From: Michael Ellerman
Date: Fri Mar 16 2018 - 09:28:50 EST


Hi Michal,

Thanks for working on this series in the absence of any documentation.

Michal SuchÃnek <msuchanek@xxxxxxx> writes:
> On Fri, 16 Mar 2018 15:18:23 +1000
> Nicholas Piggin <npiggin@xxxxxxxxx> wrote:
>
>> On Thu, 15 Mar 2018 20:15:52 +0100
>> Michal Suchanek <msuchanek@xxxxxxx> wrote:
>>
>> > On powerpc syscall entry is done in assembly so patch in an explicit
>> > barrier_nospec.
>>
>> Same comment as Linus for this -- the barriers are before the branch
>> here, so is it possible the branch instruction can be speculative
>> while the index is used to load the syscall table?
>
> As far as I understand barriers they separate code before the barrier
> and code after the barrier.
>
> So inserting barrier_nospec after cmpldi means that the result of the
> cmpldi has to be known before any instruction following barrier_nospec
> that depends on the result can be executed.
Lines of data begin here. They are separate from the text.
First-principles data

Ti4NbCo5 [P4/mmm] was studied in DFT-r2SCAN, where its average QTAIM atomic volume of Ti equals 9.9 Å^3, its average QTAIM atomic volume of Nb equals 14.7 Å^3 and its average QTAIM atomic volume of Co equals 16.4 Å^3.
Within DFT-r2SCAN, Fe2Ni2Ir [C2/m] is found to have an average QTAIM atomic volume of Fe of 10.3 Å^3, an average QTAIM atomic volume of Ni of 11.1 Å^3 and an average QTAIM atomic volume of Ir of 17.6 Å^3.
Within DFT-r2SCAN, Y2Ga3Si2 [C2/m] is found to have an average QTAIM atomic volume of Y of 15.7 Å^3, an average QTAIM atomic volume of Ga of 19.7 Å^3 and an average QTAIM atomic volume of Si of 21.9 Å^3.
Within r2SCAN+rVV10, (NH4)2ZnF4 [P21/c] is found to have an average QTAIM atomic volume of N of 14.9 Å^3, an average QTAIM atomic volume of H of 2.3 Å^3, an average QTAIM atomic volume of Zn of 8.4 Å^3 and an average QTAIM atomic volume of F of 14.0 Å^3.
NaOH·H2O [Pbca] was studied in r2SCAN+rVV10, where its average QTAIM atomic volume of Na equals 8.5 Å^3, its average QTAIM atomic volume of O equals 18.5 Å^3 and its average QTAIM atomic volume of H equals 1.9 Å^3.
NbV2Ir [Ama2] was studied in DFT-r2SCAN, where its average QTAIM atomic volume of Nb equals 14.1 Å^3, its average QTAIM atomic volume of V equals 10.8 Å^3 and its average QTAIM atomic volume of Ir equals 23.1 Å^3.
TiNbB4 [Immm] was studied in DFT-r2SCAN, where its average QTAIM atomic volume of Ti equals 8.4 Å^3, its average QTAIM atomic volume of Nb equals 11.3 Å^3 and its average QTAIM atomic volume of B equals 8.4 Å^3.
Within DFT-r2SCAN, CoNi15 [P4/mmm] is found to have an average QTAIM atomic volume of Co of 10.3 Å^3 and an average QTAIM atomic volume of Ni of 10.6 Å^3.
Sc2C [P-3m1] was studied in DFT-r2SCAN, where its average QTAIM atomic volume of Sc equals 17.4 Å^3 and its average QTAIM atomic volume of C equals 19.3 Å^3.
Within r2SCAN+rVV10, C9H24Cl2N2O [P-1] is found to have an average QTAIM atomic volume of C of 8.4 Å^3, an average QTAIM atomic volume of H of 5.8 Å^3, an average QTAIM atomic volume of O of 16.6 Å^3, an average QTAIM atomic volume of N of 10.3 Å^3 and an average QTAIM atomic volume of Cl of 35.6 Å^3.
Within DFT-r2SCAN, KGaAsH [P3m1] is found to have an average QTAIM atomic volume of K of 21.3 Å^3, an average QTAIM atomic volume of Ga of 17.2 Å^3, an average QTAIM atomic volume of As of 35.0 Å^3 and an average QTAIM atomic volume of H of 11.2 Å^3.
Within DFT-r2SCAN, NiIn2S4 [Imma] is found to have an average QTAIM atomic volume of Ni of 10.8 Å^3, an average QTAIM atomic volume of In of 17.2 Å^3 and an average QTAIM atomic volume of S of 25.3 Å^3.
Within DFT-r2SCAN, Cu3AlTe4 [P-43m] is found to have an average QTAIM atomic volume of Cu of 15.8 Å^3, an average QTAIM atomic volume of Al of 7.6 Å^3 and an average QTAIM atomic volume of Te of 35.8 Å^3.
Within DFT-r2SCAN, SrZn2Ga5 [Immm] is found to have an average QTAIM atomic volume of Sr of 19.7 Å^3, an average QTAIM atomic volume of Zn of 17.6 Å^3 and an average QTAIM atomic volume of Ga of 20.1 Å^3.
Within DFT-r2SCAN, ScCuSi2 [Cmcm] is found to have an average QTAIM atomic volume of Sc of 11.4 Å^3, an average QTAIM atomic volume of Cu of 15.0 Å^3 and an average QTAIM atomic volume of Si of 17.5 Å^3.
Within DFT-r2SCAN, La2Ir2Ag [Immm] is found to have an average QTAIM atomic volume of La of 21.3 Å^3, an average QTAIM atomic volume of Ir of 25.0 Å^3 and an average QTAIM atomic volume of Ag of 21.4 Å^3.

Calculated properties

r2SCAN+rVV10 with HSE06 band edges run on ThOS(001) on top of Si(100) finished: barrier height for holes going from ThOS to Si = -1.44 eV, barrier height for electrons going from Si to ThOS = -0.711 eV
r2SCAN+rVV10 with HSE06 band edges run on AlN(10-10) on top of SnO2(100) finished: barrier height for holes going from AlN to SnO2 = 0.514 eV, barrier height for electrons going from SnO2 to AlN = 3.30 eV
r2SCAN+rVV10 with HSE06 band edges run on cubic GeTe(111) on top of Bi2Te2Se(0001) finished: barrier height for holes going from GeTe to Bi2Te2Se = 1.04 eV, barrier height for electrons going from Bi2Te2Se to GeTe = 1.03 eV
r2SCAN+rVV10 with HSE06 band edges run on ScNbO4(110) on top of Mg3P2O8(011) finished: barrier height for holes going from ScNbO4 to Mg3P2O8 = -0.433 eV, barrier height for electrons going from Mg3P2O8 to ScNbO4 = -2.54 eV
r2SCAN+rVV10 with HSE06 band edges run on K3Sb(10-10) on top of Cu2O(111), coincidence cell 2 finished: barrier height for holes going from K3Sb to Cu2O = -0.248 eV, barrier height for electrons going from Cu2O to K3Sb = -1.33 eV
r2SCAN+rVV10 with HSE06 band edges run on Im-3 IrP3(110) on I-42d CuGaSe2(110) finished: barrier height for holes going from IrP3 to CuGaSe2 = 1.21 eV, barrier height for electrons going from CuGaSe2 to IrP3 = 0.538 eV
r2SCAN+rVV10 with HSE06 band edges run on CaCd2Sb2(0001) on top of GeSb2Te4(0001) finished: barrier height for holes going from CaCd2Sb2 to GeSb2Te4 = 0.510 eV, barrier height for electrons going from GeSb2Te4 to CaCd2Sb2 = 0.862 eV
r2SCAN+rVV10 with HSE06 band edges run on CuInS2(110) on top of SnO(001) finished: barrier height for holes going from CuInS2 to SnO = -0.440 eV, barrier height for electrons going from SnO to CuInS2 = 0.506 eV
r2SCAN+rVV10 with HSE06 band edges run on GeSe(100) on top of trigonal SiO2(01-11) finished: barrier height for holes going from GeSe to SiO2 = 3.84 eV, barrier height for electrons going from SiO2 to GeSe = -2.70 eV
r2SCAN+rVV10 with HSE06 band edges run on PtF4(100) on top of rhombohedral Al2O3(0001) finished: barrier height for holes going from PtF4 to Al2O3 = -1.03 eV, barrier height for electrons going from Al2O3 to PtF4 = -5.92 eV
r2SCAN+rVV10 with HSE06 band edges run on BaZrO3(100) on top of YSF(10-10) finished: barrier height for holes going from BaZrO3 to YSF = -0.543 eV, barrier height for electrons going from YSF to BaZrO3 = 0.603 eV
r2SCAN+rVV10 with HSE06 band edges run on Pnma BiF3(101) on R-3m Sb2Te2Se(0001), fit 2 finished: barrier height for holes going from BiF3 to Sb2Te2Se = -4.17 eV, barrier height for electrons going from Sb2Te2Se to BiF3 = 1.39 eV
r2SCAN+rVV10 with HSE06 band edges run on P21/m V2O5(001) on R-3m Ca2PI(0001) finished: barrier height for holes going from V2O5 to Ca2PI = -1.86 eV, barrier height for electrons going from Ca2PI to V2O5 = -1.35 eV
r2SCAN+rVV10 with HSE06 band edges run on Ba2HfS4(110) on top of CuGaSe2(101) finished: barrier height for holes going from Ba2HfS4 to CuGaSe2 = -0.930 eV, barrier height for electrons going from CuGaSe2 to Ba2HfS4 = -0.671 eV
r2SCAN+rVV10 with HSE06 band edges run on SrO2(001) on top of Si(100) finished: barrier height for holes going from SrO2 to Si = -1.56 eV, barrier height for electrons going from Si to SrO2 = 2.03 eV
r2SCAN+rVV10 with HSE06 band edges run on Na2PtO2(001) on top of Si(100), coincidence cell 3 finished: barrier height for holes going from Na2PtO2 to Si = -0.980 eV, barrier height for electrons going from Si to Na2PtO2 = 1.09 eV
r2SCAN+rVV10 with HSE06 band edges run on C2/m As2Te3(001) on Fd-3m Si(100), fit 2 finished: barrier height for holes going from As2Te3 to Si = 0.394 eV, barrier height for electrons going from Si to As2Te3 = -0.0565 eV
r2SCAN+rVV10 with HSE06 band edges run on SnSe2(0001) on top of Ge(100), coincidence cell 2 finished: barrier height for holes going from SnSe2 to Ge = -0.980 eV, barrier height for electrons going from Ge to SnSe2 = -0.383 eV
r2SCAN+rVV10 with HSE06 band edges run on Fm-3m KCl(100) on Pa-3 ZnSe2(100) finished: barrier height for holes going from KCl to ZnSe2 = -2.35 eV, barrier height for electrons going from ZnSe2 to KCl = 2.59 eV
r2SCAN+rVV10 with HSE06 band edges run on SnO2(110) on top of BeS(110) finished: barrier height for holes going from SnO2 to BeS = -1.82 eV, barrier height for electrons going from BeS to SnO2 = -3.05 eV
r2SCAN+rVV10 with HSE06 band edges run on InP(110) on top of Ba2ZrS4(001) finished: barrier height for holes going from InP to Ba2ZrS4 = 0.807 eV, barrier height for electrons going from Ba2ZrS4 to InP = 0.827 eV
r2SCAN+rVV10 with HSE06 band edges run on CuAlS2(110) on top of BaF2(111), coincidence cell 2 finished: barrier height for holes going from CuAlS2 to BaF2 = 4.58 eV, barrier height for electrons going from BaF2 to CuAlS2 = -1.12 eV
r2SCAN+rVV10 with HSE06 band edges run on InGaP2(112) [zincblende (110)] on top of LaSeF(10-12) finished: barrier height for holes going from InGaP2 to LaSeF = 0.937 eV, barrier height for electrons going from LaSeF to InGaP2 = 0.270 eV
r2SCAN+rVV10 with HSE06 band edges run on KI(110) on top of WSe2(0001), coincidence cell 2 finished: barrier height for holes going from KI to WSe2 = -0.900 eV, barrier height for electrons going from WSe2 to KI = 2.40 eV
r2SCAN+rVV10 with HSE06 band edges run on Pb3O4(100) on top of ZnTe(110) finished: barrier height for holes going from Pb3O4 to ZnTe = -0.858 eV, barrier height for electrons going from ZnTe to Pb3O4 = -1.15 eV
r2SCAN+rVV10 with HSE06 band edges run on Fm-3m MgO(100) on F-43m TbNiSb(110), fit 3 (remark: 4f levels left out) finished: barrier height for holes going from MgO to TbNiSb = -3.60 eV, barrier height for electrons going from TbNiSb to MgO = 2.65 eV
r2SCAN+rVV10 with HSE06 band edges run on CoAsS(100) on top of SrWO4(001), coincidence cell 2 finished: barrier height for holes going from CoAsS to SrWO4 = 3.10 eV, barrier height for electrons going from SrWO4 to CoAsS = -1.06 eV
r2SCAN+rVV10 with HSE06 band edges run on NaCl(100) on top of BaTe(100) finished: barrier height for holes going from NaCl to BaTe = -3.43 eV, barrier height for electrons going from BaTe to NaCl = 1.21 eV
r2SCAN+rVV10 with HSE06 band edges run on P63/mmc MoSe2(0001) on R-3m Ba3As2O8(0001) finished: barrier height for holes going from MoSe2 to Ba3As2O8 = 0.701 eV, barrier height for electrons going from Ba3As2O8 to MoSe2 = -4.17 eV
r2SCAN+rVV10 with HSE06 band edges run on CaTe(100) on top of Y2Ti2O7(100) finished: barrier height for holes going from CaTe to Y2Ti2O7 = 1.92 eV, barrier height for electrons going from Y2Ti2O7 to CaTe = -0.561 eV
r2SCAN+rVV10 with HSE06 band edges run on GaF3(10-14) on top of trigonal SiO2(01-11), coincidence cell 2 finished: barrier height for holes going from GaF3 to SiO2 = -2.81 eV, barrier height for electrons going from SiO2 to GaF3 = -2.91 eV
r2SCAN+rVV10 with HSE06 band edges run on Cu2ZnGeSe4(001) on top of MgSe(100) finished: barrier height for holes going from Cu2ZnGeSe4 to MgSe = 0.788 eV, barrier height for electrons going from MgSe to Cu2ZnGeSe4 = -0.953 eV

formula  space group  system  functional  remark  result
orthorhombic VPaO5  Pbcm  -  r2SCAN  -  volume 13.5 Å³ per atom
orthorhombic ZnFe4C2  Pnma  -  r2SCAN  -  density 7.40 g/cm³; energy above competing phases 235 meV/atom; cohesive energy 4.82 eV/atom; states at Fermi level 0.49 per eV per atom
tetragonal MoZn3S4  P-42m  -  HSE06  -  calculated band gap 1.23 eV
Ti5Nb3N10  Amm2  -  r2SCAN  -  volume 10.6 Å³ per atom
Li3NbO4  I-43m  -  r2SCAN  -  formation energy -2.63 eV per atom
cubic SnPt6Zr  Fm-3m  -  r2SCAN  -  density 17.58 g/cm³; energy above competing phases 47 meV/atom; cohesive energy 6.10 eV/atom; states at Fermi level 0.20 per eV per atom
orthorhombic HgSrS2  Pnnm  -  r2SCAN  -  formation energy -1.37 eV per atom
cubic IrOs7Ti4Si4  P-43m  -  r2SCAN  -  formation energy -0.68 eV per atom
orthorhombic GaFeSi  Pmmm  -  r2SCAN+rVV10  -  volume 14.0 Å³ per atom
trigonal Bi6CaS9(0001)  P-31m  -  r2SCAN  on (0001), next to Bi  barrier to splitting gaseous CO2 in r2SCAN 1.12 eV; barrier to splitting adsorbed CO2 in r2SCAN 1.35 eV; transition-state energy for splitting CO2 in r2SCAN 1.12 eV
HfZrO4  I41/a  (101) surface  r2SCAN  -  surface energy 1.47 J/m²
B2 AlOs  -  -  r2SCAN  -  volume 13.5 Å³ per atom
orthorhombic CaTiO3  Pnma  -  G₀W₀@r2SCAN  -  calculated least direct gap by G0W0 with spin-orbit coupling 4.25 eV; calculated excess of the least direct gap over the band gap by G0W0 with spin-orbit coupling 0.00 eV
TaTe4  P4/ncc  -  r2SCAN  -  bulk modulus 38 GPa
orthorhombic ReW5Si12  Cmmm  -  r2SCAN  -  density 9.97 g/cm³; energy above competing phases 23 meV/atom; cohesive energy 6.05 eV/atom; states at Fermi level 0.19 per eV per atom
monoclinic PtMg2O4  Cm  -  r2SCAN  -  formation energy -1.99 eV per atom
First-principles data

AuCu [Pmma], gold-site palladium, 1 out of 16
functional: PET-OMat-S (machine-learned potential)
substitution energy: -0.24 eV

Mg5Rh6Sn [Cmmm], (010)-oriented surface, 13.1 Å thick film
functional: r²SCAN+D3(BJ)
E_vac − EF: 4.30 eV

That would make sense, but I don't think that's how the barrier's been
defined.

I don't have a formal spec for it (yet), but what I do have indicates it
only orders older branches vs future instructions.

> However, you have probably knowledge of the powerpc implementation of
> the barrier so if the semantic is actually different then please
> enlighten me.

We have some knowledge, but only some :)

It's not necessarily implemented the same way on each chip revision, so
it's not entirely clear what the formal semantics will be vs what we are
seeing in current implementations. But I think it's safe to say it
should always go after the branch that might be speculatively executed.

Will try and get some better documentation for you.